6. What keeps you motivated as a teacher?
I said it used to be teaching. Just being with the kids was great. About a year and a half ago I started getting burnt out. So I went to conferences and got some new ideas and was able to integrate those.
7. What three characteristics about you would make you a good colleague?
I like people.
I like to help, share.
I am enthusiastic.
follow-ups:
What made you burn out? and how did you fix it?
I quit changing my class. I had found things that worked and worked well and I wasn’t mixing up the classes. I was just doing the tried and true. That was boring for me and so I was getting burnt out.
I went to conferences to get new ideas and started integrating those.
Can you tell us about the developmental writing program at your university?
I did. It was amazing how much I knew about it and the issues. I tried to be fair to all, but there are some problems. And I am not sure I did a great job of being positive. This was the other place I thought my answer might be weak.
There’s not a tutoring center. The main building that was used for that was destroyed by Ike and hasn’t been rebuilt. So there are about six hours a week that tutoring is offered.
There is only a single developmental writing class. That is fine for most of the students, but not all.
The writing committee is composed of teachers from other disciplines, not English.
The writing teachers are predominantly literature teachers. As far as I know, there is not a single rhetorician on staff. (There are many who care and do their best to teach composition well, but most of them do not have education in teaching writing.)
I find this really interesting. The questions are sound and predictable, but there’s a spin on most that say something about the personality of the place. Like, the “and how did you overcome it” tag on the strengths/weaknesses question (good) or the question about the grammar test (a tricky one – as an insider, you probably know this but as an outsider I’d be wary that the department was split with one camp for it and one camp against it and they’re watching to see where I’d pitch my tent).
I wonder about your blog – whether they are aware of it and whether it’s seen as a plus or minus.
Dale
They could have googled me to find the blog, but I don’t think they did. I certainly didn’t tell them about it.

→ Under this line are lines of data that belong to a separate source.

[DFT-r2SCAN] (10-10)-oriented hexagonal Au6BaSr2 surface (No. 191), 14.2 Å slab: average nearest-neighbor distance = 2.956 angstrom, extent of the slab's atomic coordinates along the surface normal = 12.07 angstrom, smallest interatomic separation = 2.734 angstrom
[DFT-HSE06] orthorhombic C2HfSi (No. 26), neutral Si-on-Hf antisite, simulation box of 32 atoms: average outward relaxation of the first-neighbor shell around the defect = -0.194 angstrom, largest atomic shift in the host crystal = 0.243 angstrom
[DFT-HSE06] (100)-oriented monoclinic GaLa4Sb surface (No. 15), 8.2 Å slab: work function Φ = 2.59 eV
[r²SCAN+D3(BJ)-ATM] Zr5C4N (Immm), (010) surface, 9.3 Å film: surface energy per unit area = 1.91 J m-2
[r²SCAN-L] orthorhombic Ru2TaTi (No. 65), neutral Ru vacancy (8-fold site), simulation box of 24 atoms: electronic DOS in a window of about ±0.4 eV centered on the Fermi energy = 0.706 states/eV per atom
[r²SCAN+SOC] Pt5AlSi (P4/mmm), Ga substituting for Al, 1 in 4: energy of substitution = 1.15 eV
[DFT (LDA)] orthorhombic AsGa2N (No. 26): electronic DOS in a window of about ±0.4 eV centered on the Fermi energy = 0.054 states/eV per atom
[DFT-PBEsol] MgRu2Al3 (P4/mmm), (110) surface, 8.7 Å film: work function Φ = 4.46 eV
[BEEF-vdW] trigonal Co12Nb2TaW (No. 156), Hf incorporated on the Nb sublattice (site 1 of 2), substituted fraction x = 1/6: electronic DOS in a window of about ±0.4 eV centered on the Fermi energy = 1.027 states/eV per atom
[DFT-HSE06] Rb5CuSb2 (R-3m): Voigt–Reuss–Hill shear modulus = 4.92 GPa, modulus of elasticity (Hill average) = 13.36 GPa, elastic stiffness constant C11 = 28.55 GPa, elastic stiffness constant C12 = 12.91 GPa, elastic stiffness constant C13 = 4.62 GPa, elastic stiffness constant C33 = 38.64 GPa
[HISS] (11-20)-oriented rhombohedral ordered GeHf0.5Ti0.5O3 surface (No. 160), 11.2 Å slab: calculated E_g^dir = 2.728 eV
[DFT-r2SCAN] NiAgCu2Al6 (P3m1), Fe substituting for Ni, 1 in 4: lattice parameter along the a axis = 4.152 angstrom, c = 10.02 angstrom, avg. dopant–NN distance (11 neighbors) = 2.578 angstrom, atomic volume change ΔΩ/Ω_0 = -0.057 %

I think that they might find it a plus, but other schools would see it as a negative and so I’m not too blatant about it yet.
The question about the grammar test was not too shocking, had I thought of it. CC3 invented/created the grammar test that CC1 uses as an exit test for freshman composition. (I think that is poor placement.) I do think that a grammar test is a good thing, but I would think it would be better to make you pass it to get into freshman composition, not out of it.

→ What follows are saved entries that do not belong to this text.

DFT results

When monoclinic YCsP2Se5S2 (C2) is calculated with r2SCAN+rVV10, the Cs 5p orbital occupancy per atom is 6.0, the barycentre of the filled part of the Cs 5p band referenced to the valence band edge E$_{v}$ is -7.54 eV, the Y 4d orbital occupancy per atom is 1.7, the P 3p orbital occupancy per atom is 2.9, the Se 4p orbital occupancy per atom is 4.5 and the barycentre of the filled part of the Se 4p band referenced to the valence band edge E$_{v}$ is -1.86 eV.
We ran r2SCAN+rVV10 on Nb$_{2}$MoSe$_{4}$S$_{2}$ (R3m, no. 160) and found that its Nb 4d orbital occupancy per atom is 4.1, its centre of gravity of the occupied Nb 4d states with respect to the Fermi energy is -2.87 eV, its Mo 4d orbital occupancy per atom is 5.0, its centre of gravity of the occupied Mo 4d states with respect to the Fermi energy is -3.56 eV, its Se 4p orbital occupancy per atom is 4.3 and its centre of gravity of the occupied Se 4p states with respect to the Fermi energy is -2.97 eV.
We ran r2SCAN+rVV10 on BaPd$_{2}$Te$_{4}$ (P2$_{1}$/m, no. 11) and found that its Te 5p orbital occupancy per atom is 4.4 and its barycentre of the filled part of the Te 5p band referenced to the valence band edge E$_{v}$ is -2.61 eV.
We ran r²SCAN on Al2AmSi2O8 (P-3c1) and found that its Al 3p orbital occupancy per atom is 0.7, its barycentre of the filled part of the Al 3p band referenced to the valence band edge E$_{v}$ is -8.06 eV, its Am 6d orbital occupancy per atom is 0.7, its barycentre of the filled part of the Am 6d band referenced to the valence band edge E$_{v}$ is -7.20 eV, its Am 5f orbital occupancy per atom is 7.0 and its barycentre of the filled part of the Am 5f band referenced to the valence band edge E$_{v}$ is -0.12 eV.
When MgGaRhO$_{4}$ (P4$_{1}$22, no. 91) is calculated with r²SCAN, the O 2p orbital occupancy per atom is 5.0 and the barycentre of the filled part of the O 2p band referenced to the valence band edge E$_{v}$ is -4.19 eV.
We ran r2SCAN+rVV10 on La$_{5}$Sb$_{2}$AsN (P4/mmm, no. 123) and found that its N 2p orbital occupancy per atom is 3.8 and its centre of gravity of the occupied N 2p states with respect to the Fermi energy is -3.10 eV.
We ran r²SCAN on MgNbIrZn (F-43m) and found that its Nb 4d orbital occupancy per atom is 4.9, its barycentre of the filled part of the Nb 4d band referenced to the valence band edge E$_{v}$ is -2.21 eV, its Ir 5d orbital occupancy per atom is 8.1, its barycentre of the filled part of the Ir 5d band referenced to the valence band edge E$_{v}$ is -2.92 eV, its Zn 3d orbital occupancy per atom is 10 and its barycentre of the filled part of the Zn 3d band referenced to the valence band edge E$_{v}$ is -6.99 eV.
When Ba6Ca2Ru3TaO18 (P3m1) is calculated with r²SCAN, the O 2p orbital occupancy per atom is 5.1 and the barycentre of the filled part of the O 2p band referenced to the valence band edge E$_{v}$ is -2.75 eV.
We ran r2SCAN+rVV10 on C$_{14}$H$_{20}$N$_{6}$O$_{8}$S$_{2}$Zn (P-1, no. 2) and found that its Zn 3d orbital occupancy per atom is 10, its barycentre of the filled part of the Zn 3d band referenced to the valence band edge E$_{v}$ is -4.68 eV, its C 2p orbital occupancy per atom is 2.5, its barycentre of the filled part of the C 2p band referenced to the valence band edge E$_{v}$ is -5.70 eV, its O 2p orbital occupancy per atom is 4.8 and its barycentre of the filled part of the O 2p band referenced to the valence band edge E$_{v}$ is -5.12 eV.
When CsPm(SeO$_{4}$)$_{2}$ (P-3, no. 147) is calculated with r²SCAN, the Cs 5p orbital occupancy per atom is 6.0, the barycentre of the filled part of the Cs 5p band referenced to the valence band edge E$_{v}$ is -5.21 eV, the Pm 5d orbital occupancy per atom is 1.1, the barycentre of the filled part of the Pm 5d band referenced to the valence band edge E$_{v}$ is -3.02 eV, the Se 4p orbital occupancy per atom is 1.4 and the barycentre of the filled part of the Se 4p band referenced to the valence band edge E$_{v}$ is -4.96 eV.
We ran r²SCAN on Sr$_{2}$Pd$_{3}$Au$_{4}$ (Fmmm, no. 69) and found that its Pd 4d orbital occupancy per atom is 9.5, its centre of gravity of the occupied Pd 4d states with respect to the Fermi energy is -2.38 eV, its Au 5d orbital occupancy per atom is 9.8 and its centre of gravity of the occupied Au 5d states with respect to the Fermi energy is -4.15 eV.
When Ni$_{3}$Ir$_{2}$B$_{2}$ (C2/m, no. 12) is calculated with r²SCAN, the Ni 3d orbital occupancy per atom is 8.8, the centre of gravity of the occupied Ni 3d states with respect to the Fermi energy is -2.24 eV, the Ir 5d orbital occupancy per atom is 7.9, the centre of gravity of the occupied Ir 5d states with respect to the Fermi energy is -3.69 eV, the B 2p orbital occupancy per atom is 2.7 and the centre of gravity of the occupied B 2p states with respect to the Fermi energy is -5.30 eV.
We ran r²SCAN on Ca$_{2}$PtTe$_{4}$O$_{10}$Cl$_{2}$ (P-1, no. 2) and found that its Pt 5d orbital occupancy per atom is 8.4, its barycentre of the filled part of the Pt 5d band referenced to the valence band edge E$_{v}$ is -1.64 eV, its Te 5s orbital occupancy per atom is 1.4, its barycentre of the filled part of the Te 5s band referenced to the valence band edge E$_{v}$ is -9.27 eV, its Te 5p orbital occupancy per atom is 1.9 and its barycentre of the filled part of the Te 5p band referenced to the valence band edge E$_{v}$ is -5.19 eV.
When Ga$_{2}$V$_{4}$O$_{9}$ (C2/c, no. 15) is calculated with r2SCAN+U, the O 2p orbital occupancy per atom is 5.0 and the barycentre of the filled part of the O 2p band referenced to the valence band edge E$_{v}$ is -4.51 eV.
When orthorhombic Sr$_{2}$Si (Pnma, no. 62) is calculated with r²SCAN, the Si 3p orbital occupancy per atom is 4.4 and the barycentre of the filled part of the Si 3p band referenced to the valence band edge E$_{v}$ is -0.84 eV.
When Tl$_{3}$La$_{2}$NdSe$_{6}$ (C2/m, no. 12) is calculated with r2SCAN+rVV10, the Tl 6s orbital occupancy per atom is 1.9, the barycentre of the filled part of the Tl 6s band referenced to the valence band edge E$_{v}$ is -4.60 eV, the Tl 6p orbital occupancy per atom is 0.9, the La 5d orbital occupancy per atom is 1.8, the La 4f orbital occupancy per atom is 0.2 and the barycentre of the filled part of the La 4f band referenced to the valence band edge E$_{v}$ is -1.59 eV.
When BaPd3Si (Imma) is calculated with r²SCAN, the Ba 5p orbital occupancy per atom is 6.0, the centre of gravity of the occupied Ba 5p states with respect to the Fermi energy is -13.48 eV, the Pd 4d orbital occupancy per atom is 9.4, the centre of gravity of the occupied Pd 4d states with respect to the Fermi energy is -3.02 eV, the Si 3p orbital occupancy per atom is 3.0 and the centre of gravity of the occupied Si 3p states with respect to the Fermi energy is -3.25 eV.
We ran r²SCAN on La$_{2}$Ir$_{3}$PdGa$_{4}$ (P-4m2, no. 115) and found that its La 5d orbital occupancy per atom is 2.0, its centre of gravity of the occupied La 5d states with respect to the Fermi energy is -2.98 eV, its La 4f orbital occupancy per atom is 0.2, its centre of gravity of the occupied La 4f states with respect to the Fermi energy is -2.02 eV, its Ir 5d orbital occupancy per atom is 8.1 and its centre of gravity of the occupied Ir 5d states with respect to the Fermi energy is -2.66 eV.
When CH$_{5}$Br$_{3}$SZn (P1, no. 1) is calculated with r2SCAN+rVV10, the Br 4p orbital occupancy per atom is 5.6 and the barycentre of the filled part of the Br 4p band referenced to the valence band edge E$_{v}$ is -1.41 eV.
We ran r²SCAN on La$_{2}$Sn$_{2}$O$_{7}$ pyrochlore and found that its Sn 5p orbital occupancy per atom is 0.9, its barycentre of the filled part of the Sn 5p band referenced to the valence band edge E$_{v}$ is -3.23 eV, its O 2p orbital occupancy per atom is 4.9 and its barycentre of the filled part of the O 2p band referenced to the valence band edge E$_{v}$ is -1.70 eV.
We ran r²SCAN on FrAm2Ta3O10 (P4/mmm) and found that its Am 6d orbital occupancy per atom is 0.9, its centre of gravity of the occupied Am 6d states with respect to the Fermi energy is -6.07 eV, its Am 5f orbital occupancy per atom is 6.8, its centre of gravity of the occupied Am 5f states with respect to the Fermi energy is -0.27 eV, its Ta 5d orbital occupancy per atom is 2.4 and its centre of gravity of the occupied Ta 5d states with respect to the Fermi energy is -6.72 eV.
We ran r2SCAN+rVV10 on CmHCl$_{2}$ (R3m, no. 160) and found that its Cm 6d orbital occupancy per atom is 1.8, its Cm 5f orbital occupancy per atom is 7.1, its mean energy of filled Cm 5f states referenced to the top of the valence band is -1.68 eV, its H 1s orbital occupancy per atom is 1.1, its barycentre of the filled part of the H 1s band referenced to the valence band edge E$_{v}$ is -2.14 eV and its Cl 3p orbital occupancy per atom is 5.3.
When Cu$_{3}$Ti$_{3}$NbO$_{12}$ (R-3, no. 148) is calculated with r²SCAN, the Cu 3d orbital occupancy per atom is 9.1, the centre of gravity of the occupied Cu 3d states with respect to the Fermi energy is -2.69 eV, the Ti 3d orbital occupancy per atom is 1.9, the centre of gravity of the occupied Ti 3d states with respect to the Fermi energy is -3.96 eV, the Nb 4d orbital occupancy per atom is 2.5 and the centre of gravity of the occupied Nb 4d states with respect to the Fermi energy is -4.89 eV.
We ran r²SCAN on BaRuIrP$_{2}$ (I-4m2, no. 119) and found that its P 3p orbital occupancy per atom is 3.7 and its centre of gravity of the occupied P 3p states with respect to the Fermi energy is -4.87 eV.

I just had a second interview with a local CC and the questions were very similar to the ones you were asked, but with more emphasis on the specific campus. Did you get any questions related to the campus… like “why do you want to teach here, specifically”?
I memorized the campus’ mission and vision statements. I rather doubt the other finalists did this. (At least I hope they didn’t!)

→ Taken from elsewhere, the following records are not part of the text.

First-principles data

Na2LaScTe4 in P2/m by mBEEF → volume 32 Å³ per atom
HfRuGa2 in Cmcm, No. 63 by r2SCAN+rVV10 → density of states within about 0.2 eV of the Fermi level 0.652 states/eV per atom
MgHg2ZnTe4 in Pmm2, No. 25 by AM05 → formation energy -0.4 eV per atom
Sr2GaSiAs in P21/m, No. 11 by WC (remark: doubtful: it includes the strain energy of another functional's geometry) → formation energy -0.6 eV per atom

Calculated properties

CdI2-type MgI2 in P-3m1 / PET-MAD (a learned potential that was trained on r2SCAN), at its own relaxed structure and not DFT's / mean atomic volume: 35.6 A^3/atom [observed: volume 34.18 Å³/atom (150 K, diffraction)]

Ba2Pt3 [Cmce] by r²SCAN => mean interband ε2 from 800 to 2500 nm 18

Now I am in the interminable purgatory of waiting to find out whether I am going to get picked up. One of my references wrote to me earlier this week to say he was contacted. I am having a hard time gauging exactly how to feel right now. I think pessimism is probably the best road psychologically, but getting this gig would be HUGE. A real game-changer.
I did occasionally get questions about the specific campus. Usually not though. I knew why I wanted to work at CCs and they knew why their campus was good. One thing that might have helped me at one campus where I had interviews for three different jobs but never got anywhere would have been knowing the make up of the majority of the student body. I didn’t realize that most of the students on that campus were from a specific minority. It would have made a difference. But that isn’t in their literature and I didn’t know anyone who taught at that campus at the time, so I didn’t know.
I hope you get the call. Teaching at a CC is such a lot of work and such an amazing opportunity!